▸ The task:
Scan the records below. List lines holding "average".

▸ Dataset:
Computed values

We ran harmonic transition-state theory on optB88-vdW//rev-vdW-DF2 on the H-transfer step from adsorbed CH2C(CH2)CH2O to the Ru(10-11) surface, CH2C(CH2)CH2O* → CH2C(CH2)CHO* + H* (remark: the same calculation in rev-vdW-DF2 missed its lab check on barriers; the saddle is mainly another motion than the bond's breaking) and found that its log10 of the forward rate constant in s⁻¹ (200 °C) is 8.9, its log10 of the forward rate constant in s⁻¹ (300 °C) is 9.6, its log10 of the forward rate constant in s⁻¹ (400 °C) is 10.1 and its log10 of the backward rate constant in s⁻¹ (300 °C, per site at unit coverages) is 3.9.
We ran harmonic transition-state theory on optB88-vdW//rev-vdW-DF2 on the reaction CH3OH* + O* → CH3O* + OH* on Mo(321) (remark: the same calculation in rev-vdW-DF2 missed its lab check on barriers; a lower minimum lies just before the saddle; no saddle was found on the path) and found that its log10 of the forward rate constant in s⁻¹ (200 °C, per site at unit coverages) is 13.0, its log10 of the forward rate constant in s⁻¹ (300 °C, per site at unit coverages) is 13.1 and its log10 of the forward rate constant in s⁻¹ (400 °C, per site at unit coverages) is 13.1.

Compound; Space group; Theory; avg. NN distance at the Al site (5 neighbors) [angstrom]
Cd3Al2SiO8; Cm; DFT-LDA; 1.857
Li3Al2Bi2; C2/m; DFT (PBEsol); 2.795
LuScAl4O8; C2/m; DFT (PBEsol); 1.915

First-principles data

PBEsol gives cubic AuZrBeLi (F-43m) (remark: doubtful) an average ε∞ of 19.67 and a zero-frequency electronic refractive index (directional average) of 4.436.

PBEsol predicts that hexagonal SnTi6Te2 (P-62m) (remark: without LO-TO splitting) has a highest phonon wavenumber at q = 0 (without LO–TO splitting) of 302 cm^-1.

r²SCAN predicts that LiZnAs (F-43m) (on the lattice of LiZnP) has a computed Eg (direct) of 1.792 eV. In the lab, unstrained LiZnAs (F-43m) shows a band gap of 1.5 eV (direct).

revTPSS gives orthorhombic AlCu3 (Pmm2) (remark: doubtful: it includes the strain energy of another functional's geometry) a heat of formation of -0.15 eV per atom. As measured, AlCu3 (phase not stated) has a formation enthalpy of -16.8 kcal/mol (298 K).

PET-OMAD-S (machine-learned potential) gives tetragonal LuSi2TaO8 (I-4m2) a bulk modulus K of 217 GPa.

r2SCAN-L gives rhombohedral Al2AgBa (R-3m) a mean atomic volume of 26.9 Å³ per atom.

r2SCAN+SOC gives rhombohedral AlMgSr2 (R3m) (on the lattice of Sr2MgZn) a mean density of states in a window of roughly ±0.2 eV centred on EF of 0.926 states/eV per atom and an average Fermi velocity of 3.611 10⁵ m/s.

PET-MAD-S 1.6 (machine-learned potential) predicts that rhombohedral Ga3Zn3Mo (R-3m) has an elastic constant C44 of 57.01 GPa, a polycrystalline Poisson's ratio ν (Hill average) of 0.234, an isotropic aggregate VP of 4.931 km s⁻¹, an aggregate shear-wave velocity VS of 2.906 km s⁻¹ and a Debye temperature ΘD from the average sound velocity of 381.0 K.

PBEsol gives tetragonal TlMgRbF4 (I4mm) (remark: without LO-TO splitting) a highest phonon wavenumber at q = 0 (without LO–TO splitting) of 430 cm^-1.

PBEsol predicts that orthorhombic CuIrWNb (Pmm2) has a bulk modulus K of 269 GPa.

WC gives AlB2-type ZrB2 (P6/mmm) a mean density of states in a window of roughly ±0.4 eV centred on EF of 0.105 states/eV per atom.

TM gives orthorhombic CoCsS2 (Immm) (-3.6% uniaxial strain along [001]) (remark: doubtful: the cells may be in different spin or electronic states, so their differences needn't come from the stated change) a mean density of states in a window of roughly ±0.2 eV centred on EF of 0.727 states/eV per atom, a degree of spin polarisation around EF of -43.36 % and a highest spin magnetic moment among all atomic sites of 0.645 μB.

MACE-MPA-0 (machine-learned potential) predicts that hexagonal Ni5Ta (P-62m) (-3% uniaxial strain along [0001]) (remark: without LO-TO splitting) has a highest phonon wavenumber at q = 0 (without LO–TO splitting) of 288 cm^-1.

HSE06 predicts that monoclinic ZnCd2 (C2/m) has a computed bandgap energy of 0.00 eV.

PBEsol gives cubic PbRhNb (F-43m) a lowest optical phonon frequency at Γ (imaginary shown as negative) of 161.9 cm^-1 and a refractive index difference ne − no of 0.000.

HSE06 gives cubic FeSrO3 (+3% biaxial strain in the (110) plane) a mean atomic volume of 11.8 Å³ per atom.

compound & space group & system & functional & remark & principal ²⁹Si hyperfine value (smallest in size) [MHz] & principal ²⁹Si hyperfine value (middle in size) [MHz] & principal ²⁹Si hyperfine value (largest in size) [MHz] \\
\hline
diamond cubic Si & Fd-3m & interstitial Hf, charge 0, spin 1, about C3v symmetry, nucleus: Si with 4 Si at 2.34 to 2.46 Å and 1 Hf at 2.77 Å, 2.77 Å from the atom with the most spin, mean of 3 alike & HSE06 & the ground state is unsure; sensitive to the k-mesh; the isotropic part lacks core polarization & 3.06 & 3.96 & -13.9 \\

potassium niobate [Amm2, orthorhombic], (001) plane strained biaxially by -2.4%
functional: PBEsol
volume: 12 A^3/atom
observed: unstrained KNbO3 (Amm2): volume = 12.94 Å³/atom (diffraction)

{"formula": "MoN", "sg": "No. 62", "case": "Ni impurity, rich limits set by the pure elements or spontaneous vacancies, ignoring other compounds", "xc": "PBEsol on r2SCAN geometries", "remark": "the same calculation in r2SCAN missed its lab check; the perfect host can distort, which makes this less sure; this route is in doubt", "equilibrium Ea for Mo-vacancy-assisted diffusion from the ground-state site, Mo-rich [eV]": 3.26, "equilibrium Ea for Mo-vacancy-assisted diffusion from the ground-state site, N-rich [eV]": 2.19}
{"formula": "Mo2N", "sg": "I41/amd", "case": "dissolved Co, rich limits set by the pure elements or spontaneous vacancies, ignoring other compounds", "xc": "optB86b-vdW on r2SCAN geometries", "remark": "the same calculation in r2SCAN missed its lab check; the host's order may not be its lowest; the perfect host can distort, which makes this less sure; may not be converged with the cell's size; this route is in doubt", "equilibrium Ea for Mo-vacancy-assisted diffusion from the ground-state site, Mo-rich [eV]": 2.79, "equilibrium Ea for Mo-vacancy-assisted diffusion from the ground-state site, N-rich [eV]": 2.54}
{"formula": "Mo2C", "sg": "Pbcn", "case": "dissolved Co, rich limits set by the pure elements or spontaneous vacancies, ignoring other compounds", "xc": "RPBE on r2SCAN geometries", "remark": "the same calculation in r2SCAN missed its lab check; this route is in doubt", "equilibrium Ea for Mo-vacancy-assisted diffusion from the ground-state site, Mo-rich [eV]": 4.72, "equilibrium Ea for Mo-vacancy-assisted diffusion from the ground-state site, C-rich [eV]": 4.45}
{"formula": "MoSi2", "sg": "I4/mmm", "case": "dissolved Ti, rich limits set by the pure elements or spontaneous vacancies, ignoring other compounds", "xc": "r²SCAN", "remark": "this method missed its lab check; may not be converged with the cell's size; this route is in doubt", "equilibrium Ea for Mo-vacancy-assisted diffusion from the ground-state site, Mo-rich [eV]": 10.43, "equilibrium Ea for Mo-vacancy-assisted diffusion from the ground-state site, Si-rich [eV]": 8.73}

Simulation summary

Task: estimate the r2SCAN+D3(BJ) result for SeS2 in C2 (at 4 GPa) (remark: doubtful).
Answer: hole effective mass (harmonic mean over directions) 0.420 m_e

Task: estimate the PBE result for Te<sub>2</sub>Nb<sub>2</sub>O<sub>9</sub> in Fdd2.
Answer: hole effective mass (harmonic mean over directions) 1.473 m_e

Q: What does r2SCAN give for a sheet of BiSb3Se3Te3?
A: The hole effective mass (harmonic mean over directions) is 0.503 m_e.

Task: estimate the PBEsol result for ordered AlP<sub>0.5</sub>As<sub>0.5</sub> in F-43m.
Answer: hole effective mass (harmonic mean over directions) 0.277 m_e and energy relative to the ordered P-4m2 structure 1.514 meV atom⁻¹

Q: What does AM05 give for Li<sub>2</sub>SbBiO<sub>6</sub> in R3?
A: The hole effective mass (harmonic mean over directions) is 3.490 m_e.

Q: What does r2SCAN give for a sheet of W2Mo2Se3STe4 (+1.5% biaxial strain in its plane)?
A: The hole effective mass (harmonic mean over directions) is 3.719 m_e, the E(ε) − E(0) is 5.689 meV atom⁻¹ and the mean in-plane 2D stress (positive = tensile) is 1.835 N/m.

Task: estimate the PBEsol result for ScInO<sub>3</sub> in R3m.
Answer: hole effective mass (harmonic mean over directions) 0.689 m_e

Q: What does rVV10 give for ordered SnS<sub>0.5</sub>Se<sub>0.5</sub> in Pmn2<sub>1</sub>?
A: The hole effective mass (harmonic mean over directions) is 0.300 m_e.

Task: estimate the SCAN result for AlScYN<sub>3</sub> in Imm2.
Answer: hole effective mass (harmonic mean over directions) 0.402 m_e

Task: estimate the PBE result for ordered RbKSe<sub>1.5</sub>S<sub>1.5</sub> in Cm.
Answer: hole effective mass (harmonic mean over directions) 2.368 m_e, isotropic shear modulus μ (Hill approximation) 7.46 GPa, E<sub>VRH</sub> 18.81 GPa, ν (Hill average) 0.261 and longitudinal wave velocity of the polycrystalline aggregate 2.773 km s⁻¹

▸ Response:
PBEsol gives cubic AuZrBeLi (F-43m) (remark: doubtful) an average ε∞ of 19.67 and a zero-frequency electronic refractive index (directional average) of 4.436.
r2SCAN+SOC gives rhombohedral AlMgSr2 (R3m) (on the lattice of Sr2MgZn) a mean density of states in a window of roughly ±0.2 eV centred on EF of 0.926 states/eV per atom and an average Fermi velocity of 3.611 10⁵ m/s.
PET-MAD-S 1.6 (machine-learned potential) predicts that rhombohedral Ga3Zn3Mo (R-3m) has an elastic constant C44 of 57.01 GPa, a polycrystalline Poisson's ratio ν (Hill average) of 0.234, an isotropic aggregate VP of 4.931 km s⁻¹, an aggregate shear-wave velocity VS of 2.906 km s⁻¹ and a Debye temperature ΘD from the average sound velocity of 381.0 K.
Answer: hole effective mass (harmonic mean over directions) 2.368 m_e, isotropic shear modulus μ (Hill approximation) 7.46 GPa, E<sub>VRH</sub> 18.81 GPa, ν (Hill average) 0.261 and longitudinal wave velocity of the polycrystalline aggregate 2.773 km s⁻¹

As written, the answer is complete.